Cray, Inc.
filed an 8-K report (from the Sarbanes-Oxley Act) on March 16,
2005 warning of material weaknesses in internal control over
financial reporting.
Specifically, inadequate review
of third-party contracts and lack of software application
controls and documentation. Management's disclosure also
addressed the possibility of failing SOX 404 compliance
testing.
"We also expressed our
auditors' serious reservations as to whether we will be able to
complete our assessment and whether the auditors will be able to
render an opinion on our assessment and/or our internal controls
(03/16/05 8-K)". Cray's initial filing of its 10-K did not
attest to operating effectiveness of internal controls as
expected. Notes to the consolidated financial statements
included a description of two types of material weaknesses
discovered at the time of the report. The amended 10-K report,
issued on May 3, 2005, described several material weaknesses in
its control environment:
- Control Environment.
"Our control environment did not sufficiently promote
effective internal control over financial reporting
throughout our management structure, and this material
weakness was a contributing factor in the development of
other material weaknesses described below. Principal
contributing factors included the lack of permanent
employees in key financial reporting positions, resistance
to change of long-held practices developed in an
entrepreneurial and trust culture, the lack of a formal
program for training members of our finance and accounting
group and a lack of a full evaluation of our financial
system applications due to incomplete documentation and
testing of key controls. Our control environment also
contributed to our inability to evaluate fully our general
computer controls, financial system application controls and
tax controls…"
- Risk Assessment.
- Segregation of Duties.
(The following items relate to the financial system
application control weaknesses stated above):
- Permitting changes to
inventory quantity information within the financial
application system without appropriate review;
- Providing users access
within our financial application system to areas outside
of their responsibilities; and
- Permitting the creation,
modification and updating of customer or vendor data
without a secondary level of review or approval.
- Inadequate Staffing and
Training in Finance and Accounting.
- Inadequate Oversight of
Accounting Transactions.
- Inadequate Controls
Over Journal Entry Approvals.
- Complex Contract
Accounting Procedures.
- Tax Controls.
Cray prefaced its assessment by
stating the fact that they were incomplete in their review,
"Management performed an incomplete review of financial
applications and general computer controls and tax controls and
did not perform a formalized entity-level risk assessment."
Further contributing to Cray's
problems was the loss of both the chief financial officer and
financial reporting manager in the fourth quarter of 2004, and
the head of information technology in the first quarter of 2005.
In the first quarter of 2005 Cray hired a director of internal
audit and Sarbanes-Oxley compliance to relieve pressure from the
corporate controller. Cray's stock price dropped 56%, from $3.15
per share on March 15, 2005, to $1.38 on May 25, 2005.
On June 15, 2005, a class
action suit was filed against Cray on behalf of shareholders who
purchased securities between July 31 and May 12. The suit
accuses that the company had misrepresented financial data.

-- -- --

According to the text on Cray, Inc., on what date was the amended 10-K report issued?

-- -- --

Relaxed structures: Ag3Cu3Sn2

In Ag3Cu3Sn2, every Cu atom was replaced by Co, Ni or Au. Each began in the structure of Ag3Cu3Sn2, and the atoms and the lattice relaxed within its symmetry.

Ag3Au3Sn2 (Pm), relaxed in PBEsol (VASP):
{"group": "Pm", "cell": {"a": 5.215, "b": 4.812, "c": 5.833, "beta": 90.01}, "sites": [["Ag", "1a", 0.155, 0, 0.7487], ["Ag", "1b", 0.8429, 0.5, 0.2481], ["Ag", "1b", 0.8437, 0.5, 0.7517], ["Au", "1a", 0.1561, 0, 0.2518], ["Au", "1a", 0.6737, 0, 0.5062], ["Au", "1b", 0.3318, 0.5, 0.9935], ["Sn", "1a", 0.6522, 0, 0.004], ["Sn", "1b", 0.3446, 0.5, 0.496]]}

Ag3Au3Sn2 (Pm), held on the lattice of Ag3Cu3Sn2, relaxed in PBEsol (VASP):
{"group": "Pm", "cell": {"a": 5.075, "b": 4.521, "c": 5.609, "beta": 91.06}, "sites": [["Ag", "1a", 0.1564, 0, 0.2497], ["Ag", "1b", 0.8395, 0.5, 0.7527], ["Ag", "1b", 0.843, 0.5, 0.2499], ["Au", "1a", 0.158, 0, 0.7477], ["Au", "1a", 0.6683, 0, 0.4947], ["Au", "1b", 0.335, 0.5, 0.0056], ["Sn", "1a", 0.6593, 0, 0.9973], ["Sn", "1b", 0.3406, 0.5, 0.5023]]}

-- -- --

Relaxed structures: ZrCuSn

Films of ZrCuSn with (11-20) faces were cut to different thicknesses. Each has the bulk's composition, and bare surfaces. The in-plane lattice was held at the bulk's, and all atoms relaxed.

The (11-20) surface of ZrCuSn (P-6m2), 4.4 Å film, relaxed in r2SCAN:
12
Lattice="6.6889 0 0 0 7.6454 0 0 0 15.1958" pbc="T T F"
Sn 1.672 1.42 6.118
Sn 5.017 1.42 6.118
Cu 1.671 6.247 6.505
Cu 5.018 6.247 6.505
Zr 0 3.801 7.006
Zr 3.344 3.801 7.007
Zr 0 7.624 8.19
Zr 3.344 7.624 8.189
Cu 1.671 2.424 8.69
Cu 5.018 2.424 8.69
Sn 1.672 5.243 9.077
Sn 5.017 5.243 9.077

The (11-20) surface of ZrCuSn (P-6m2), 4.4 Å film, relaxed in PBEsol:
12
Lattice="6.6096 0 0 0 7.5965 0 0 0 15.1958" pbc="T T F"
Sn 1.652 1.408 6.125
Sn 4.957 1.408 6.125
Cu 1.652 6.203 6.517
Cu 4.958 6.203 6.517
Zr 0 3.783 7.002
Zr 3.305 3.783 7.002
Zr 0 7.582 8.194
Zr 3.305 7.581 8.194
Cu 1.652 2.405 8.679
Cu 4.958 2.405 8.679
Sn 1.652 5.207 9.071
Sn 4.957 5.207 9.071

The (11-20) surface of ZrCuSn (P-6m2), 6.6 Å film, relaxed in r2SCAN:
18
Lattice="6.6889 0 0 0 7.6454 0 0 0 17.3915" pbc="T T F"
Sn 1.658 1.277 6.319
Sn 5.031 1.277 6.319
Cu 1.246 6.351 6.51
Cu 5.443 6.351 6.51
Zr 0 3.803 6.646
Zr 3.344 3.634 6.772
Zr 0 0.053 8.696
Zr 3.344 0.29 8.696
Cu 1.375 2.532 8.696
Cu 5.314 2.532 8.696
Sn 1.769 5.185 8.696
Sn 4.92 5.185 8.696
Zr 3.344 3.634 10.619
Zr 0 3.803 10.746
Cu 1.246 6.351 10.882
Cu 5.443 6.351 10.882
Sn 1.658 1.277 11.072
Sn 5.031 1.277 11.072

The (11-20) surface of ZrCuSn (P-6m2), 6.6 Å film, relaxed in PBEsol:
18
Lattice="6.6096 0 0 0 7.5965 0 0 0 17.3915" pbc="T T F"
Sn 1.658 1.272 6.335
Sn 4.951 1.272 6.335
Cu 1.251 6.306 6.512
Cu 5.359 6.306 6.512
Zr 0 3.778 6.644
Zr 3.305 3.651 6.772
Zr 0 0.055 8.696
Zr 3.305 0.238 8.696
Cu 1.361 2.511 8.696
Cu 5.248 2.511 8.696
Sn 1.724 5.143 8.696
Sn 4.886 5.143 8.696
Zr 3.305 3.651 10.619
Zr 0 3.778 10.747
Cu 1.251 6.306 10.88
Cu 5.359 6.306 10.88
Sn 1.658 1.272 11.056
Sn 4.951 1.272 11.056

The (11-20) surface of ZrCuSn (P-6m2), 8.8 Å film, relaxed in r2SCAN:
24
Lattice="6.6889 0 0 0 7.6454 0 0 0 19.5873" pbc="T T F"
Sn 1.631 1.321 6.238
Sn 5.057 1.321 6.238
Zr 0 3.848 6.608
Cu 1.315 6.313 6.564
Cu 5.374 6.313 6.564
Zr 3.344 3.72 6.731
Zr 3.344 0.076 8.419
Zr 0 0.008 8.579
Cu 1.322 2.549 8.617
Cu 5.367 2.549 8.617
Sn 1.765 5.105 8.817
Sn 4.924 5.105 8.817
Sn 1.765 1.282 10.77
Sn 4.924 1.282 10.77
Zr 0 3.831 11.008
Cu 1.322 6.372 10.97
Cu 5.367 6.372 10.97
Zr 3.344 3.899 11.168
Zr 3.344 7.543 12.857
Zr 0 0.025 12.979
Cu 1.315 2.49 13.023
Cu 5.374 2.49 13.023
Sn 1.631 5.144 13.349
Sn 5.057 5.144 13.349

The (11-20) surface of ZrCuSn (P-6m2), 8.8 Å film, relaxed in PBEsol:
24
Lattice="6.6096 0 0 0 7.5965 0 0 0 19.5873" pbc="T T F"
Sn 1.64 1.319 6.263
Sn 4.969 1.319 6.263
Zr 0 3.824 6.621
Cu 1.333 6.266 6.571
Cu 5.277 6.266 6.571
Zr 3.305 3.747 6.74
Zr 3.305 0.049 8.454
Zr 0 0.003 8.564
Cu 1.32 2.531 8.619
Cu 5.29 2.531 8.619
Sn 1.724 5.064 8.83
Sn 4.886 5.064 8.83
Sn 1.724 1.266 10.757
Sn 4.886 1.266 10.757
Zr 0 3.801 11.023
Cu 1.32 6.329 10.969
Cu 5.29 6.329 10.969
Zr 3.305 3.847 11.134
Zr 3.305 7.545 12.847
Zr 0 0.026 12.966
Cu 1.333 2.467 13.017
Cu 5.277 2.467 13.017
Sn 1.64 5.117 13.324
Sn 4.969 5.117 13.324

-- -- --

▶ _RESPONSE_
May 3, 2005